My guess is that your space isn't really a space. Run
od -hc out.txt
to double check that it is really a space.
The end of line chars are:
System Hex Value Type
Mac 0D 13 CR
DOS 0D 0A 13 10 CR LF
Unix 0A 10 LF
For a end of line on each system you can:
printf("%c", 13);
printf("%c%c", 13, 10);
printf("%c", 10);
You can use this like
printf("empty");
printf("%c", 10);
Wikipedia Newline article here.
Try removing the '\n' from your printf()
statements, and run the code again. If the output file looks like one long word (no spaces), then you know that the only thing being inserted after the text is that '\n'.
I assume that the editor you are using to read the out.txt file just makes it look like there is an extra space after the output.
If you are still unsure, you can write a quick program to read in out.txt and determine the ASCII code of each character.
First, the code sample you've given doesn't compile as o and d are not defined...
Second, you've probably got whitespace at the end of the line you're reading in from the input file.

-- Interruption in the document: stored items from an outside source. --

Simulation summary

formula  symmetry  case  method  remark  result  measured
C5H8N4O4  Cc  at 6 GPa  r2SCAN+D3(BJ)  -  lattice constant a 15.69 Å; lattice constant b 4.576 Å; lattice constant c 9.293 Å; density 1.965 g/cm³; mean distance to the nearest neighbour 1.116 Å; shortest distance from N to its first shell of neighbours 1.009 Å  C5H8N4O4 (Cc): a = 16.047, b = 5.028, c = 10.388 Å (single crystal, 100 K, single-crystal X-ray diffraction, on the paper's own axes)
Co₃Ge₂S₂  R-3m  applied [0001]–[1-100] shear of +6.75%  HSE06  -  net magnetic moment 0.14 μB per atom  -
CsTlMnCl₄Br₂  I-4m2  -  PET-OMat-S (machine-learned potential)  -  formation energy -1.32 eV per atom  -
Sr₃Mg₂Ag₂Sb₄  P-3m1  -  PBEsol  -  formation energy -0.76 eV per atom  -
ScAuTe₂  R-3m  -  vdW-DF  -  theoretical band gap 0.00 eV  -
alpha-PbO2-type magnesium dihydride  -  -  PBEsol  -  volume 9.8 Å³ per atom  MgH2 (P42/mnm): volume 10.27 Å³/atom (diffraction)
Au2AgSn4  R-3m  -  PBEsol  without LO-TO splitting  highest zone-center phonon frequency 163 cm⁻¹  -
pearl ash  P2₁/m  -  r²SCAN  -  formation energy -1.87 eV per atom  K2CO3 (P21/c): formation enthalpy -1151 kJ/mol, or -1.9882 eV/atom (298 K)
Mg2NiGaO6  R3  -1% biaxial strain in the (0001) plane  PBEsol  -  volume 9.5 Å³ per atom  -
In₄N₂AsSb  Pmm2  -  PBEsol  without LO-TO splitting  highest zone-center phonon frequency 420 cm⁻¹  -
BiSbTe₃  -  2D slab  PBEsol  -  hole mass (harmonic mean over directions) 0.462 m_e  -
Ga₂AsPO₆  R3m  -  r²SCAN  -  volume 12.5 Å³ per atom  -
Sc4PAsSb2  P2/m  -  PBEsol  -  formation energy -1.21 eV per atom  -
Sc3Hf2TaRu6  Cmmm  -  SevenNet-l3i5 (machine-learned potential)  -  volume 16.5 Å³ per atom  -
Pd₂Au₂Al  I4/mmm  -  HSE06  doubtful: it includes the strain energy of another functional's geometry  formation energy -0.60 eV per atom  -
Ca₂Fe₂N₃  C2/m  ε_[010] = -2.4%, uniaxial  PBEsol+DMFT  -  largest lasting moment of a d shell in the paramagnet 1.025 μB; largest instantaneous moment of a d shell 2.171 μB; mass enhancement of the quasiparticles 2.128  -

Try opening it in vi to see. Otherwise, you can call a trim function on each line prior to output and be done with it.
Good luck!
Make sure you're looking at the output of the program you expect; this has a syntax error (no ";" after int n
).
Okay, it's a little hard to figure this out, as the example program has numerous errors:
g++ -o example example.cc
example.cc: In function 'int main()':
example.cc:19: error: 'k' was not declared in this scope
example.cc:22: error: 'o' was not declared in this scope
example.cc:24: error: 'd' was not declared in this scope
make: *** [example] Error 1
But it's not going to be your input file; your scanf will be loading whatever you're typing into int
s. This example, though:
/* scan -- try scanf */
#include <stdio.h>
int main(){
int n ;
(void) scanf("%d",&n);
printf("%d\n", n);
return 0;
}
produced this result:
bash $ ./scan | od -c
42
0000000 4 2 \n
0000003
on Mac OS/X. Get us a copy of the code you're actually running, and the results of od -c.
I feel like it's not even close to this, but if you run this on Windows, you'll get \r\n as line terminators, and, maybe, under *nix, under a non-Windows-aware text editor, you'll get \r as a common blank space, since \r is not printable.
Long shot, the best way to test this is using an hexadecimal editor and see the file yourself.